Lithuania government to include party whose leader is on trial for antisemitism


Dawn of Nemunas Party leader Remigijus Zemaitaitis, Vilnius, Lithuania October 28, 2024. REUTERS/Ints Kalnins

VILNIUS (Reuters) - Lithuania's Social Democrats, winners of last month's parliamentary election, defended on Saturday their decision to form a coalition government with a populist party whose leader is standing trial over alleged antisemitic statements.

Nemunas Dawn party founder and head Remigijus Zemaitaitis resigned from parliament in April, ahead of an impeachment vote, after the Constitutional Court ruled he had broken his oath by stirring up hatred against Jews in social media posts last year.

Zemaitaitis went on criminal trial over the posts in September, charged with "attempting to create hostility, and provoking intolerance, towards Jews", and with playing down the Holocaust in Lithuania.

Zemaitaitis has said the posts were not antisemitic and denies wrongdoing.

He will not serve in the cabinet himself but his party will lead three of the government's 14 ministries, among them the Justice Ministry, said Social Democrat deputy leader and designated Prime Minister Gintautas Paluckas.

Paluckas told reporters joining forces with Nemunas Dawn was the only way to have a "sustainable" coalition and said his party was ready to explain its decision to the country's international partners.

"Some claim the whole Nemunas Dawn party is antisemitic - we don't see it like that," Paluckas said. "There is no place for antisemitism, neither in the Social Democrat party nor its government."

Democratic U.S. Senator Ben Cardin, the outgoing chair of the Senate Foreign Relations Committee, said on Friday that including Zemaitaitis' party in the government "undermines the core values that unite our nations".
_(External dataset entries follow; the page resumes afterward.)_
Ta5NbN6 (P-62m)
functional: PBE
remark: doubtful: it includes the strain energy of another functional's geometry
energy of mixing from TaN and NbN in the P-62m structure: -8.784 meV/atom

TaNb5N6 (P-6)
functional: RPBE
remark: doubtful: it includes the strain energy of another functional's geometry
energy of mixing from TaN and NbN in the P-62m structure: -6.207 meV/atom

The chair of the German parliament's Foreign Affairs Committee, Michael Roth, said "alliance with an antisemitic party is incompatible with our values".

The Social Democrat-led alliance, which also includes the For Lithuania party, is set to hold 84 seats in the 141-member parliament, above the 71 seats required for a majority.

During the election campaign, both the Social Democrats and the second-placed centre-right Homeland Union said they would refrain from forming a ruling coalition with Nemunas Dawn, which came third in the election.

The new government is expected to be sworn into office in December.